HANDED OVER: Hooked imam Abu Hamza al-Masri was transported (right) by British authorities yesterday to US custody. (
)

Now he’s all ours.

Hook-handed hate preacher Abu Hamza al-Masri arrived in New York early this morning after an eight-year legal battle ended with him getting the boot from Britain.

The one-eyed terror suspect — whose radical Islamic sermons helped inspire Sept. 11 plotter Zacarias Moussaoui and failed shoe-bomber Richard Reid — could appear in a Manhattan federal courtroom as early as today, a source told The Post.

Al-Masri and four other alleged jihadists were transported aboard a Justice Department jet in a joint operation by the FBI and the US Marshals Service.

A plane carrying three of the men arrived at Westchester County Airport at 2:35 a.m. today. The jumpsuit-clad suspects were loaded into waiting SUVs, and a caravan of vehicles left the airport about an hour after the plane landed.

Following the early-morning arrival, the suspects were expected to be locked up in the high-security “terror wing” of the Metropolitan Correctional Center in downtown Manhattan.

The US attorney’s office in Connecticut says Babar Ahmad and Syed Talha Ahsan are scheduled to appear in US District Court in New Haven early Saturday, just hours after arriving in the U.S. at about 2 a.m.

The US attorney office in New York confirms that al-Masri, Khaled al-Fawwaz and Adel Abdul Bary are in New York City. Court appearances are expected later in the day.

Law-enforcement sources said authorities made plans to beef up security and cope with potential threats related to the suspects’ arrival.

Al-Masri, 54, is charged with conspiring to set up a terrorist training camp in Oregon, and with helping kidnap 16 people — including two American tourists — in Yemen in 1998.

The Egyptian-born, nightclub bouncer-turned-imam claims to have lost his hands and left eye while battling the Soviet occupation of Afghanistan.

He later turned London’s Finsbury Park Mosque into a hotbed of radical Islam before being jailed in 2004 for inciting racial hatred and encouraging his followers to kill non-Muslims.

His fellow travelers include al-Fawwaz, the former London spokesman for Osama bin Laden, and Bary, who are both charged in connection with the deadly 1998 al Qaeda bombings of two US embassies in east Africa.

The remaining suspects, Ahmad and Ahsan, face charges in Connecticut related to Web sites that allegedly sought to raise cash, recruit fighters, and equip terrorists in Afghanistan and Chechnya.

All five had been fighting extradition for years by whining about the conditions they would likely face behind bars in America.

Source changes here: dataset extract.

Computed values

- rhombohedral InGa2S2 (R3m): LDA N(E) within ~0.2 eV of EF 0.267 states/eV per atom
- tetragonal Ta3MoW4 (P4/mmm): LDA N(E) within ~0.2 eV of EF 0.461 states/eV per atom
- monoclinic WAs2 (C2/m), under biaxial strain of +0.5% in the (001) plane: optB86b-vdW N(E) within ~0.2 eV of EF 0.401 states/eV per atom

Al-Masri, also known as Mustafa Kamel Mustafa, said it would be “oppressive” to send him to a US slammer because he suffers from depression, chronic sleep deprivation, diabetes and other ailments.

But after the European Court of Human Rights ruled against the men last month, Britain’s High Court said yesterday that they had exhausted all of their appeals.

Judges John Thomas and Duncan Ouseley rejected their bids for last-ditch injunctions, with Thomas noting that it was “in the interest of justice that those accused of very serious crimes, as each of these claimants is in these proceedings, are tried as quickly as possible as is consistent with the interests of justice.”

”It follows that their extradition to the United States of America may proceed immediately,” he added said.

Before the ruling, a small group of Islamist protesters gathered outside the court to denounce the planned extraditions.

A few scuffled briefly with British bobbies, while one grabbed a poster saying “Sling His Hook” from a counter-demonstrator.